The Building Tradesman Newspaper

Friday, January 17, 2014

No new life in Appeals Court for Michigan's PLA law

By Marty Mulcahy, Editor

CINCINNATI – The full U.S. Court of Appeals has refused to reconsider a previous ruling by one of their three-judge panels, which essentially upheld a Michigan law that bans state and local governments from entering into project labor agreements.

The original Sept. 6 Sixth Circuit Appeals Court ruling overturned a U.S. District Court’s finding that the anti-PLA state law – adopted in 2011 by the Republican majorities in the state House and Senate and signed by Gov. Snyder – was invalid because it violated the National Labor Relations Act. A subsequent “en banc” ruling on Nov. 27 by the full 6th Appeals Court said its first ruling would stand, because all the issues in the case had been “fully considered” in the first ruling.

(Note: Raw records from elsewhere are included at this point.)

Crystal record: Na2YBiTe3Se (Pm)

Na2YBiTe3Se was built from Na2AcBiSe4 (P2/m) by replacing Ac by Y, then replacing 75% of the Se by Te in an ordered pattern.

How was it computed?
Our DFT code relaxed the cell in HSE06, with our DFT code's soft PAW datasets, plane waves to 420 eV, Gaussian smearing of 0.02 eV, and energies, forces and stresses corrected to twice the k-points along each axis by r2SCAN's change. A copy was also relaxed with r2SCAN (our DFT code) and the machine-learned potential PET-MAD-S 1.6.

Computing times, on virtual CPUs of a shared AMD EPYC server
Method | k-points | One run
HSE06 (our DFT code) | 2×4×2 | 90 s on 1 CPU
r2SCAN (our DFT code) | 4×7×4 | 2 min on 1 CPU
r2SCAN+D3(BJ)-ATM (our DFT code) | 4×7×4 | 61 s on 1 CPU
mTASK (VASP) | 4×7×4 | not given
DD-PBE0 (VASP) | 2×4×2 | not given
PET-MAD-S 1.6 | n/a | under 1 s on 1 CPU
One run is the wall time to compute the 8-atom cell from scratch, at fixed geometry with those k-points, plus any analysis of its bands, orbitals and charges, which differs between methods. One run of DD-PBE0 (VASP) leaves out the run for its permittivity. Semilocal runs correct the energies, forces and stresses of HSE06 (our DFT code) for a coarse k-mesh, and a single run's time leaves them out.

Spin-orbit coupling is left out of the properties listed below, though the crystal holds Bi and Te. The HSE06 k-mesh is coarse, which can put its gap about 0.05 eV off.

Where are the atoms?
The crystal is monoclinic (Pm). Its primitive cell in POSCAR format:
Na2YBiTe3Se
1.0
7.856 0 0.1055
0 4.3511 0
-2.549 0 7.1896
Na Te Se Bi Y
2 3 1 1 1
Direct
0.9849 0 0.9807
0.988 0.5 0.5176
0.2649 0 0.748
0.748 0 0.2483
0.2738 0.5 0.2586
0.7204 0.5 0.7298
0.4986 0.5 0.0044
0.5214 0 0.5127

What does the calculation predict?
Band gap (eV): HSE06 gives 2.14, r2SCAN gives 1.94
Formation energy (eV/atom): HSE06 gives −1.148, r2SCAN gives −1.189, PET-MAD-S 1.6 gives −1.195
Volume per atom (Å³): HSE06 gives 30.87, r2SCAN gives 30.95, PET-MAD-S 1.6 gives 30.97
Bulk modulus (GPa): PET-MAD-S 1.6 gives 30
Shear modulus (GPa): PET-MAD-S 1.6 gives 19

In HSE06 the gap is indirect.

What is known of its stability?
At 0 K, HSE06 finds no imaginary vibration at the zone centre. Its HSE06 energy of mixing from Na2YBiSe4 and Na2YBiTe4 in the P2/m structure is +4 meV/atom.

Michigan’s anti-PLA “Fair and Open Competition in Government Act” forbids state and local governments from requiring their contractors to sign project labor agreements, even though numerous government agencies have followed the lead of private firms and found it a good business practice to enter into PLAs.

Michigan Building Trades Council Attorney John Canzano said the full appeals court ruling “wasn’t unexpected. It is rare that en banc rulings are granted, but we hoped that they might take it up because of the national importance of this case.” Other state legislatures are also considering anti-PLA laws.

On that original court of appeals panel that made the ruling in September , the 2-1 majority opinion was written by Judge Rogers, an appointee of President George W. Bush, and signed by Judge Eugene Siler Jr., an appointee of President George H. W. Bush. Judge Karen Nelson Moore, an appointee of President Bill Clinton, dissented.

Judge Nelson Moore wrote that the “sweeping measure” of the law affects every governmental unit in the state. “By necessary implication,” she continued, “the amended Act also affects all labor organizations or trade councils seeking to enter into a PLA with a government entity. In short, Michigan implemented a statute that regulates collective bargaining.” That would be a no-no under the NLRA, but the two-judge majority of the court essentially said the state wasn’t regulating project labor agreements, just the ability of municipalities to enter into them.

Project labor agreements have provided proven benefits to municipalities in Michigan. Local hiring requirements. Drug-tested workers certified in safety training. Responsible contractor requirements. Prevailing wage enforcement. Labor, contractor and owner coordination to meet project deadlines.

The 2-1 Appeals Court decision in the case of Building Trades vs. Snyder said that the law was not regulatory, and did not infringe on the National Labor Relations Act (NLRA) as argued by the Michigan Building and Construction Trades Council.

“The law’s effect is limited to forbidding governmental units from entering into PLAs and then forcing the terms and conditions found within on bidders, contractors and subcontractors,” wrote Judge John Rogers, for the majority. “Such a limited action is similar to those found to be proprietary by the Supreme Court, this court and other circuits.”

Canzano said a similar case pending in Idaho could help decide whether the Michigan case would be appealed to the U.S. Supreme Court.